• ‘CBN’s FX policies have exceeded expectations’
The crude production target of 2.3 million barrels per day proposed in the 2018 budget will not be achieved because of acts of sabotage in the lead-up to the 2019 elections, FBNQuest Capital has predicted. FBNQuest, which made this assertion in its newly-released Economic Outlook, projected that oil output will average 2.07mbpd this year, as against 1.90 mbpd of 2017, due to expected disruption in production as activities towards the 2019 elections rev up.
It, however, acknowledged that production had been in the upswing since mid-2017 with the federal government’s fruitful effort to settle volatile issues in the Niger Delta.
“We see average output (including condensates) this year at 2.07 mbpd, compared with 1.90 mbpd in 2017 and the assumption of 2.30 mbpd in the 2018 budget proposals,” FBNQuest, which is an arm of FBN Holdings Plc., stated. “We have made allowances for some acts of sabotage in the run-up to elections. However, the broad trend in production has been upwards since mid-2017, and the FGN is maintaining its conciliatory approach in the delta. Also, Total’s deep offshore Egina oilfield is due to start production in Q4 at 200,000 b/d.”
It stressed, “There is metering of production in operation but it is carried out at export terminals by several agencies employing different methodologies. Consequently, there is no single unified official data source for production. This makes Nigeria unique among large-scale oil producers. It also places question marks around the value of all official planning and budget activity.

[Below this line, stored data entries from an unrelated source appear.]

Calculated properties

When Ba3Ag8Zn3 (space group No. 71) is calculated with r2SCAN, the absorptive part of the interband relative permittivity at 3 eV is 5.2 and the absorptive part of the interband relative permittivity at 5 eV is 3.7.

We ran r2SCAN on LaY5In6 (space group No. 71) and found that its absorptive part of the interband relative permittivity at 0.5 eV is 19, its absorptive part of the interband relative permittivity at 0.75 eV is 25, its absorptive part of the interband relative permittivity at 1 eV is 39, its absorptive part of the interband relative permittivity at 1.25 eV is 42, its absorptive part of the interband relative permittivity at 1.5 eV is 35 and its absorptive part of the interband relative permittivity at 2 eV is 25.

When CuAu5Zn6 (space group No. 71) is calculated with r2SCAN, the absorptive part of the interband relative permittivity at 0.5 eV is 68, the absorptive part of the interband relative permittivity at 0.75 eV is 27, the absorptive part of the interband relative permittivity at 1 eV is 11, the absorptive part of the interband relative permittivity at 1.25 eV is 6.0, the absorptive part of the interband relative permittivity at 1.5 eV is 4.5 and the absorptive part of the interband relative permittivity at 2 eV is 9.8.

We ran r2SCAN on Ca2AuGa7 (space group No. 99) and found that its absorptive part of the interband relative permittivity at 0.5 eV is 40, its absorptive part of the interband relative permittivity at 0.75 eV is 29, its absorptive part of the interband relative permittivity at 1 eV is 20, its absorptive part of the interband relative permittivity at 1.25 eV is 19, its absorptive part of the interband relative permittivity at 1.5 eV is 26 and its absorptive part of the interband relative permittivity at 2 eV is 29.

We ran r2SCAN on Mg5In6Sn (space group No. 71) and found that its absorptive part of the interband relative permittivity at 0.5 eV is 162, its absorptive part of the interband relative permittivity at 0.75 eV is 84, its absorptive part of the interband relative permittivity at 1 eV is 64, its absorptive part of the interband relative permittivity at 1.25 eV is 57, its absorptive part of the interband relative permittivity at 1.5 eV is 46 and its absorptive part of the interband relative permittivity at 2 eV is 19.

When NbAlB (space group No. 63) is calculated with r2SCAN, the absorptive part of the interband relative permittivity at 3 eV is 22 and the absorptive part of the interband relative permittivity at 5 eV is 15.

When Mg4PdGa2 (space group No. 65) is calculated with r2SCAN, the absorptive part of the interband relative permittivity at 0.5 eV is 37, the absorptive part of the interband relative permittivity at 0.75 eV is 35, the absorptive part of the interband relative permittivity at 1 eV is 40, the absorptive part of the interband relative permittivity at 1.25 eV is 42, the absorptive part of the interband relative permittivity at 1.5 eV is 33 and the absorptive part of the interband relative permittivity at 2 eV is 17.

When La2In3Ge3 (space group No. 47) is calculated with r2SCAN, the absorptive part of the interband relative permittivity at 3 eV is 10 and the absorptive part of the interband relative permittivity at 5 eV is 6.5.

“We have, therefore, to choose from a number of data sources, including the NNPC, the CBN, Reuters, Bloomberg, the EIA in the US, and OPEC. Our favourite is the data series in the corporation’s monthly Financial and Operations Report.”
FBNQuest emphasised that on the basis of the expected further rise in crude output, to an average of 2.07mbpd, from the previous year’s 1.90 mbpd, it predicted a GDP growth of 2.4 per cent this year. Besides, the investment banking firm stated that it saw the non-oil economy in “better shape” in the second half of this year, marked by less restricted household budgets.
Stating that its call for 2018 would not be complete without a view on the naira exchange rate, FBNQuest stated, “The CBN’s unorthodox FX policies, which were first outlined in a circular in February 2017, have exceeded expectations (including its own).”
According to the firm, “On the parallel market, the naira has appreciated from south of N500 per US dollar at the start of 2017 and has settled at about N362 for nine months. It is now rarely quoted in the local media. FX is widely available for manufacturers, services sector operators and retail. There is a spring in the collective step of the CBN and we do not expect an adjustment/unification ahead of the elections. It suits the authorities to have a rate for priority transactions and the internal, and much of the external pressure for unification of rates has eased.”
On the plans for the industry bill, FBNQuest said, “We have argued that the institutional agenda of the assembly acts as a brake on development. This was made in the context of the budget process but applies to the Petroleum Industry Governance Bill (PIGB) (formerly the Petroleum Industry Bill (PIB)) equally. Vested interests in the industry have played their part in the delays in its passage. The current administration is opposed to an ‘omnibus’ bill for the industry on the grounds that it has proved too contentious, and so has favoured the passage of the bill in smaller components. In January, both houses of the assembly passed a governance bill, which awaits the signoff of the president.
“The Senate president said earlier this month that he hoped the three remaining components (covering fiscal and administrative issues, and host communities) would be passed before the start of the assembly’s long summer recess in July. This strikes us as an optimistic timeline. The administration has its clear plans for the industry.”
FBQuest argued, “The administration will be judged on its fiscal performance because it has pushed an expansionary agenda with ambitious capital spending plans (when governments in Ghana, Angola and elsewhere in similar circumstances have opted for austerity). The expansionary budgets are the FGN’s contribution to returning Nigeria to solid per caput growth. The aim is to boost capital expenditure on the infrastructure and so remove many of the well-documented roadblocks to inclusive growth and job creation. “
It recalled, “The robust GDP growth through to 2014 was based in expenditure terms on robust household demand. Consumption growth has slowed dramatically as a result of the direct and indirect impact of the slide in the oil price, insecurity in the North-east, and currency devaluations (in November 2014, February 2015 and June 2016).”
FGNQuest believed, “The FGN’s reforms have been diluted by institutional and other vested interests as well as overly centralised decision-taking. Several ministries, notably power, works and housing, have fallen short of the high expectations placed upon them, for which we hold bureaucracy and political oversight from above to be responsible.
“We might add the ill-health of the president but acknowledge the argument that ‘more got done’ during his extended absences in 2016 and last year.
There are some achievements to note since the formal handover of power to Buhari in May 2015. These include the recapture of territory held by Boko Haram, changes at the NNPC, its planned experiment with self-financing JVs, the launch of the treasury single account (TSA), the fuel price reform in May 2016, some recoveries and, arguably, the CBN’s FX reforms in March/April 2017.”